I don’t remember exactly when it happened, but Jason eventually found out about my chin hairs. That happens whenever we hide, doesn’t it? We hope no one can trace it back to us, but eventually, we either can no longer carry the pain and seek help, or we get caught red-handed. Either way, we are found out. Are exposed. But, after the embarrassment subsides, we experience a strange feeling of relief. We no longer have to hide.
I Am Found.
A typical scene at our house involves me sitting on our bathroom counter looking up at the ceiling while Jason takes tweezers and one-by-one plucks out the hairs. I often ask him, “When you thought about marriage, did you ever daydream about plucking your wife’s beard?” Without missing a beat, he leans down, gently kisses my neck and says, “I love my wife… and her beard.” And as awkward as a bearded lady is, intimacy and security follow being known and accepted by my husband. I’m now able to ask “How are my chin hairs?” without fear of judgment. He understands why I linger in the car, staring in the mirror, before going into church.

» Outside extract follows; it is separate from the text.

F69, F66, F70, F71 and Ir49; F67 is bonded to Ir51.", "eV": {"r²SCAN+rVV10": -0.9, "rev-vdW-DF2": -0.28, "RPBE": 0.96}, "agreement": "The slab's 2 methods with dispersion agree on the sign, and span 0.62 eV, or 69% of r²SCAN+rVV10's value. RPBE, without dispersion, has the opposite sign to r²SCAN+rVV10."}], "rate_constants": {"about": "log₁₀ of rates in s⁻¹ over one saddle at one site, by harmonic transition-state theory. Each takes its method's energies, and r²SCAN+rVV10's quantum vibrations of the atoms that the zero-point terms cover, with those under 50 cm⁻¹ raised to that. The spread is that of the methods with dispersion. It isn't the whole error, since tunnelling, other paths, anharmonic motion and the other atoms' entropy are left out. None is given where a barrier is too low for the theory, or from a molecule that the method binds by under 3kT. They haven't been checked against measurements, and aren't rates of growth or etching.", "tables": [{"of": "From the gas over the saddle. It's for a free site and an ideal gas at 1 Torr, and holds while adsorbed molecules mostly desorb again. None is given where they would mostly fill the site.", "rates": [{"celsius": 100, "log10_per_second": {"r²SCAN+rVV10": null, "rev-vdW-DF2": 0.8, "RPBE": -17.3}}, {"celsius": 200, "log10_per_second": {"r²SCAN+rVV10": null, "rev-vdW-DF2": 0.8, "RPBE": -13.5}}, {"celsius": 300, "log10_per_second": {"r²SCAN+rVV10": null, "rev-vdW-DF2": 0.8, "RPBE": -11.0}}, {"celsius": 400, "log10_per_second": {"r²SCAN+rVV10": null, "rev-vdW-DF2": 0.8, "RPBE": -9.2}}]}, {"of": "From the adsorbed complex over the saddle. The molecule can desorb instead, so this doesn't rank gases by how readily they react.", "rates": [{"celsius": 100, "log10_per_second": {"r²SCAN+rVV10": 5.6, "rev-vdW-DF2": 6.1, "RPBE": null}, "spread_in_decades": 0.5}, {"celsius": 200, "log10_per_second": {"r²SCAN+rVV10": 6.8, "rev-vdW-DF2": 7.3, "RPBE": null}, "spread_in_decades": 0.5}, {"celsius": 300, "log10_per_second": {"r²SCAN+rVV10": 7.7, "rev-vdW-DF2": 8.0, "RPBE": null}, "spread_in_decades": 0.3}, {"celsius": 400, "log10_per_second": {"r²SCAN+rVV10": 8.2, "rev-vdW-DF2": 8.6, "RPBE": null}, "spread_in_decades": 0.4}]}, {"of": "Backwards from the path's end over the saddle.", "rates": [{"celsius": 100, "log10_per_second": {"r²SCAN+rVV10": 11.1, "rev-vdW-DF2": 10.7, "RPBE": 9.6}, "spread_in_decades": 0.4}, {"celsius": 200, "log10_per_second": {"r²SCAN+rVV10": 11.3, "rev-vdW-DF2": 10.9, "RPBE": 10.1}, "spread_in_decades": 0.4}, {"celsius": 300, "log10_per_second": {"r²SCAN+rVV10": 11.4, "rev-vdW-DF2": 11.1, "RPBE": 10.4}, "spread_in_decades": 0.3}, {"celsius": 400, "log10_per_second": {"r²SCAN+rVV10": 11.5, "rev-vdW-DF2": 11.2, "RPBE": 10.6}, "spread_in_decades": 0.3}]}]}, "states": {"about": "All of these are r²SCAN+rVV10's, unless a key names another method. An atom's number is its place in the cell, and a bonded neighbour is any atom within about 1.3 times the sum of the covalent radii, which at a saddle can be a mere contact. Energies count from the surface before the step, with any arriving gas far away. An imaginary wavenumber is from DFT's curvature along a direction that the optimiser's model gave, so its size is a lower limit. Atoms' moments are Hirshfeld's. Where a molecule has no bound empty level, its LUMO is a state of its box. A d band's centre is taken from 10 eV below the Fermi level to 5 eV above. The dipole is the whole cell's, and is positive where its positive end is on top.", "in_order": [{"state": "the surface before the step", "is": "a minimum", "bonded_neighbours_Å": {"Ir51": "9 Ir at 2.68 to 2.71", "Ir52": "9 Ir at 2.68 to 2.71"}, "bader_charges_e": {"Ir51": -0.07, "Ir52": -0.07}, "work_function_eV": 5.63, "d_band_centres_from_the_fermi_level_eV": {"Ir51": -2.39, "Ir52": -2.39}, "dipole_e_Å": 0.01}, {"state": "the arriving gas", "is": "a molecule of MoF₆", "lengths_Å": {"Mo65–F66": 1.83}, "bonded_neighbours_Å": {"Mo65": "F70 1.83, F71 1.83, F67 1.83, F69 1.83, F68 1.83, F66 1.83", "F66": "Mo65 1.83"}, "bader_charges_e": {"Mo65": 3.25, "F66": -0.54}, "homo_lumo_gap_eV": {"r²SCAN+rVV10": 4.87}}, {"state": "the adsorbed complex", "is": "a minimum off the path, the lowest that was found with the gas whole, which may lie at another site", "energy_eV": -1.14, "lengths_Å": {"Mo65–F66": 1.96, "F69–Ir53": 2.19, "F66–Ir52": 2.22}, "bonded_neighbours_Å": {"Ir52": "F66 2.22, 9 Ir at 2.67 to 2.75", "Ir53": "F69 2.19, 9 Ir at 2.67 to 2.75", "Mo65": "F67 1.82, F71 1.82, F70 1.85, F68 1.96, F66 1.96, F69 1.98", "F66": "Mo65 1.96, Ir52 2.22", "F69": "Mo65 1.98, Ir53 2.19"}, "bader_charges_e": {"Ir52": 0.14, "Ir53": 0.15, "Mo65": 2.87, "F66": -0.66, "F69": -0.67, "sum over the atoms from the gas": -0.81}, "moments_muB": {"cell": 1.02, "Ir52": 0.0, "Ir53": 0.0, "Mo65": 0.84, "F66": 0.02, "F69": 0.03}, "work_function_eV": 6.12, "dipole_e_Å": -0.27, "other_bonds_since_the_reactants": "Ir49–F68, Ir52–F66 and Ir53–F69 formed"}, {"state": "the path's start", "is": "a minimum", "energy_eV": -0.79, "lengths_Å": {"Mo65–F66": 2.13, "Mo65–Ir52": 2.42, "F66–Ir51": 2.16}, "other_bonds_since_the_reactants": "Ir49–F68 and Ir64–F70 formed, and Mo65–F68 parted"}, {"state": "the saddle", "is": "a saddle", "energy_eV": -0.7, "lengths_Å": {"Mo65–F66": 2.68, "Mo65–Ir52": 2.39, "F66–Ir51": 1.99}, "imaginary_wavenumber_per_cm": 102, "bonded_neighbours_Å": {"Ir51": "F66 1.99, 9 Ir at 2.69 to 2.75", "Ir52": "Mo65 2.39, 9 Ir at 2.71 to 2.83", "Mo65": "F69 1.82, F71 1.82, F67 1.87, F70 2.08, F68 2.11, Ir52 2.39", "F66": "Ir51 1.99"}, "bader_charges_e": {"Ir51": 0.29, "Ir52": -0.24, "Mo65": 2.59, "F66": -0.62, "sum over the atoms from the gas": -0.96}, "work_function_eV": 6.47, "dipole_e_Å": -0.46, "other_bonds_since_the_reactants": "Ir49–F68 and Ir64–F70 formed"}, {"state": "the path's end", "is": "a minimum", "energy_eV": -0.76, "lengths_Å": {"Mo65–F66": 3.31, "Mo65–Ir52": 2.37, "F66–Ir51": 1.95}, "bonded_neighbours_Å": {"Ir51": "F66 1.95, 9 Ir at 2.69 to 2.75", "Ir52": "Mo65 2.37, 9 Ir at 2.72 to 2.89", "Mo65": "F71 1.82, F69 1.82, F67 1.88, F70 2.03, F68 2.06, Ir52 2.37", "F66": "Ir51 1.95"}, "bader_charges_e": {"Ir51": 0.33, "Ir52": -0.28, "Mo65": 2.61, "F66": -0.59, "sum over the atoms from the gas": -0.94}, "work_function_eV": 6.52, "dipole_e_Å": -0.5, "other_bonds_since_the_reactants": "Ir49–F68 and Ir64–F70 formed"}]}, "structures": {"about": "Positions in Å of the reacting groups and the atoms that hold them, with the vacuum along +z. The minima and saddles are r²SCAN+rVV10's.", "the path's start": "Ir49 0.03 6.27 12.63; Ir51 2.71 1.58 12.63; Ir52 1.34 3.91 12.66; Ir64 -1.38 3.90 12.58; Mo65 1.04 3.68 15.05; F66 2.53 2.20 14.69; F67 0.28 4.38 16.59; F68 0.52 5.79 14.63; F69 2.59 4.43 15.64; F70 -1.03 3.85 14.61; F71 0.33 2.03 15.48", "the saddle": "Ir49 0.02 6.28 12.61; Ir51 2.72 1.58 12.63; Ir52 1.34 3.92 12.75; Ir64 -1.39 3.90 12.58; Mo65 0.93 3.85 15.10; F66 2.71 1.90 14.59; F67 0.20 4.60 16.64; F68 0.46 5.86 14.65; F69 2.58 4.31 15.73; F70 -1.09 3.88 14.65; F71 0.46 2.16 15.59", "the path's end": "Ir49 0.01 6.28 12.59; Ir51 2.73 1.56 12.63; Ir52 1.34 3.93 12.82; Ir64 -1.40 3.90 12.58; Mo65 0.82 4.01 15.13; F66 2.90 1.50 14.57; F67 0.16 4.77 16.71; F68 0.34 5.96 14.67; F69 2.52 4.27 15.76; F70 -1.16 3.89 14.70; F71 0.59 2.27 15.60"}, "notes_on_the_results": {"doubts": ["By the path's start, Ir49–F68 formed, and Mo65–F68 parted too. The equation doesn't show that, and the energies include it.", "Another proposed path, which might be lower, came to nothing in DFT. The path has a hump, at which no saddle was found."]}, "run_times": ["search for the step's paths with the learned potential PET-MAD and D3(BJ) (71 atoms): 3,061 s on 16 vCPUs (AMD EPYC).", "first guesses at the step's saddles with the learned potential PET-MAD and D3(BJ) (71 atoms): 225 s on 16 vCPUs (Intel Xeon).", "searches for saddles and their ends with a learned potential, and not DFT, 3 runs (71 atoms): 27 to 417 s each on one shared H100.", "turning groups about their bonds, with no energies: 2 s on 4 vCPUs (Intel Xeon).", "relaxations with a learned potential, and not DFT, 2 runs (71 atoms): 22 to 28 s each on one shared H100.", "checks of the proposed structures with the learned potential PET-MAD and D3(BJ), 2 runs (71 atoms): 15 to 84 s each on 8 vCPUs (AMD EPYC, Intel Xeon).", "r²SCAN+rVV10 relaxation in our DFT code, with the learned potential PET-MAD choosing the steps, 9 runs (64 to 71 atoms): 95 to 1,272 s each on 16 vCPUs (AMD EPYC, Intel Xeon).", "r²SCAN+rVV10 single point in our DFT code, with a search for lower electronic states, 12 runs (64 to 71 atoms): 545 to 4,384 s each on 16 vCPUs (AMD EPYC, AMD EPYC 9755, Intel Xeon).", "r²SCAN+rVV10 relaxation of a molecule in our DFT code, with the learned potential PET-MAD choosing the steps (7 atoms): 20 s on 8 vCPUs (AMD EPYC).", "r²SCAN+rVV10 single point of a molecule in our DFT code, with a search for lower electronic states (7 atoms): 27 s on 8 vCPUs (AMD EPYC).", "r²SCAN+rVV10 search for saddles and their ends in our DFT code, with the learned potential PET-MAD choosing the steps (71 atoms): 19,474 s on 16 vCPUs (AMD EPYC).", "r²SCAN+rVV10 relaxation in our DFT code, with the learned potential PET-MAD choosing the steps, 2 runs (71 atoms): 2,316 to 2,449 s each on 32 vCPUs (AMD EPYC 9755, Intel Xeon).", "r²SCAN+rVV10 single point in our DFT code, with a search for lower electronic states, 2 runs (71 atoms): 585 to 795 s each on 32 vCPUs (Intel Xeon).", "search for the lowest product with the learned potential PET-MAD and D3(BJ) (71 atoms): 428 s on 16 vCPUs (AMD EPYC).", "rev-vdW-DF2 single point in our DFT code, with a search for lower electronic states, 2 runs (64 to 71 atoms): 251 to 747 s each on 16 vCPUs (AMD EPYC, Intel Xeon).", "RPBE single point in our DFT code, with a search for lower electronic states, 2 runs (64 to 71 atoms): 260 to 865 s each on 16 vCPUs (AMD EPYC, Intel Xeon).", "rev-vdW-DF2 single point of a molecule in our DFT code, with a search for lower electronic states (7 atoms): 30 s on 8 vCPUs (AMD EPYC).", "RPBE single point of a molecule in our DFT code, with a search for lower electronic states (7 atoms): 18 s on 8 vCPUs (AMD EPYC).", "rev-vdW-DF2 single points on 3 structures in our DFT code, with a search for lower electronic states (71 atoms): 1,450 s on 32 vCPUs (AMD EPYC 9755).", "RPBE single points on 3 structures in our DFT code, with a search for lower electronic states (71 atoms): 1,303 s on 32 vCPUs (AMD EPYC 9755).", "r²SCAN+rVV10 force constants by finite differences in our DFT code (71 atoms): 4,303 s on 32 vCPUs (AMD EPYC).", "r²SCAN+rVV10 force constants by finite differences in our DFT code, 3 runs (64 to 71 atoms): 601 to 7,553 s each on 16 vCPUs (AMD EPYC, Intel Xeon).", "r²SCAN+rVV10 force constants by finite differences in our DFT code (7 atoms): 226 s on 8 vCPUs (AMD EPYC)."]}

And if my imperfect husband can love me through my flaws, how much more does the God, who created me, delight in all of who I am. The mistakes I’ve made, the wrongs done to me, and every silly little feature about myself are not things I need to hide from God. Instead, I need to see those as endearing opportunities for God to lean down, pluck out my yuck, gently kiss me, and say,”I love my child.”
The freedom that comes with being found is one of the sweetest gifts we will ever receive. Being found is how God created us to exist! But, it goes against our nature. Which is why I’m so excited that Moody Publishers recently released a six-week Bible study on this very topic. Written by a real-life friend (who baptized me years ago) and one of my heroes in the faith, Laura Dingman, I wanted to take this opportunity to tell you about this study.
I am working through this material, and it is opening my eyes to how I still try to keep things from God and others. But, this study is not about us or our shame. It’s about God, and learning that being found by Him is an ever-happening process that is messy yet beautiful, painful yet sweet. It can be done in a small group setting, individually, or even online (ignitewomen.com is starting one on Monday, July 18th). Currently available on Amazon or through Moody Publishers, I would highly recommend this study to all. It will not only challenge you in your faith but move you closer to your husband because, as C.S. Lewis wrote in The Four Loves,
To love at all is to be vulnerable.
Are there any chin hairs in your life? What would it take to have someone help you pluck them out?